*** Study text ***

Good question. I get that it's 1/2.
What's the integral of sin(x)?
There is no universal standard, though it is usual to put radius first. Certainly phi and theta are used with swapped roles by different authors, quite apart from how they're placed within the co-ordinate triple.

3. Dec 7, 2014

### s3a

Okay, so to get 1/2 (instead of 1/√(3)) what you did was the following (or something similar), right?:
[x^2 + y^2 + z^2 ≤ 1] + [4z^2 ≤ x^2 + y^2 + z^2]

x^2 + y^2 + z^2 + 4z^2 ≤ 1 + x^2 + y^2 + z^2

4z^2 ≤ 1

z^2 ≤ 1/4

z ≤ 1/2 (we ignore z ≥ -1/2, because z ≥ 0 is one of the conditions)

Then, using a Cartesian coordinate system where the positive z axis is upward, the positive y axis is into the screen and the positive x axis is toward the right, we draw a right triangle with height/leg z = 1/2, radius/hypotenuse ρ = 1, where α is the angle separating the leg z from the hypotenuse ρ, from which we get that cos α = 1/2.

*** End of Study text ***

■ Work required
In the forum thread on spherical coordinates, what value does the right triangle give for cos α?

*** Supplied material ***

With r²SCAN, we obtain for ordered Hf0.25Zr0.75Fe (space group No. 123) an avg. Bader charge (Hf) of 1.24 e, an avg. Bader charge (Zr) of 1.24 e and an avg. Bader charge (Fe) of -1.24 e. Calculations on Ga1 Sc1 (space group No. 63) with r²SCAN yield an unscreened Drude plasma energy of 3.52 eV, a minimum unscreened ħω_p over polarizations of 2.90 eV, a lowest plasmon energy of 14.09 eV, a plasmonic figure of merit −ε′/ε″ at 633 nm of 0.15, a solar absorptance of an opaque sample of 48 % and a T_lum (film thickness 10 nm) of 36 %. Calculations on Ag2 Cl5 Li2 (space group No. 46) with r²SCAN yield a ρλ product along the least favorable axis of 100 ×10⁻¹⁶ Ω m². Calculations on SrAgAl2 (space group Cmcm) with r²SCAN yield a Sr 4d projected DOS at the Fermi level (states/eV per Sr atom) of 0.48, an Ag 4d projected DOS at the Fermi level (states/eV per Ag atom) of 0.052 and an Al 3p projected DOS at the Fermi level (states/eV per Al atom) of 0.38. With r2SCAN+rVV10, we obtain for the Mössbauer signal from 121Sb nuclei in Bi2 Po3 Sb2 Se3 (space group No. 160) a mean IS (vs. InSb) of -6.15 mm/s. With r2SCAN+U+rVV10, we obtain for Cl6 Cr1 Ti1 Tl1 (space group No. 15) an avg. spin mag. moment per Cr (own + induced) of 4 μB and an avg. spin mag. moment per Ti (own + induced) of 1 μB. With r2SCAN+rVV10 shifted to the HSE06 gap, we obtain for Br6 Ce1 Hg1 (space group No. 162) a refractive index extrapolated to infinite wavelength of 2.12, a high-frequency dielectric constant of 4.48, a n(589 nm) of 2.34, an optical anisotropy Δn in the long-wavelength limit of 0.106, a refractive-index anisotropy at 589 nm of 0.178 and a direct-transition absorption onset at α = 1 × 10⁴ cm⁻¹ of 2.39 eV. With r²SCAN, we obtain for Ba2AuSi2 (space group C2/m) a Drude plasma frequency of 1.71 eV, a root-mean-square Fermi velocity of 2.67 ×10⁵ m/s, an interconnect figure of merit ρλ of 48.8 ×10⁻¹⁶ Ω m², a minimum unscreened plasma frequency of 1.09 eV, a plasma frequency along the direction where it is highest of 2.15 eV and an electrical resistivity times electron mean free path (ρ·λ) for transport along the best axis of 31.5 ×10⁻¹⁶ Ω m². Calculations on Al1 Co1 Zr1 (space group No. 189) with r²SCAN yield a shortest Co–Al distance of 2.44 Å and a shortest Zr–Co distance of 2.70 Å. With r²SCAN, we obtain for Ca2 In2 La1 Zn2 (space group No. 166) a Bader volume averaged over Ca sites of 18.2 Å³, a Bader volume averaged over La sites of 25.2 Å³, a Bader volume averaged over Zn sites of 25.2 Å³ and a Bader volume averaged over In sites of 40.1 Å³. Calculations on Co2 Cu1 La5 (space group No. 140) with r²SCAN yield a V/N of 26 Å³/atom. Calculations on Ba2 Ga1 Pd1 Zn6 (space group No. 166) with r²SCAN yield a calculated band gap of 0.0 eV.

*** End of Supplied material ***

■ Response
cos α = 1/2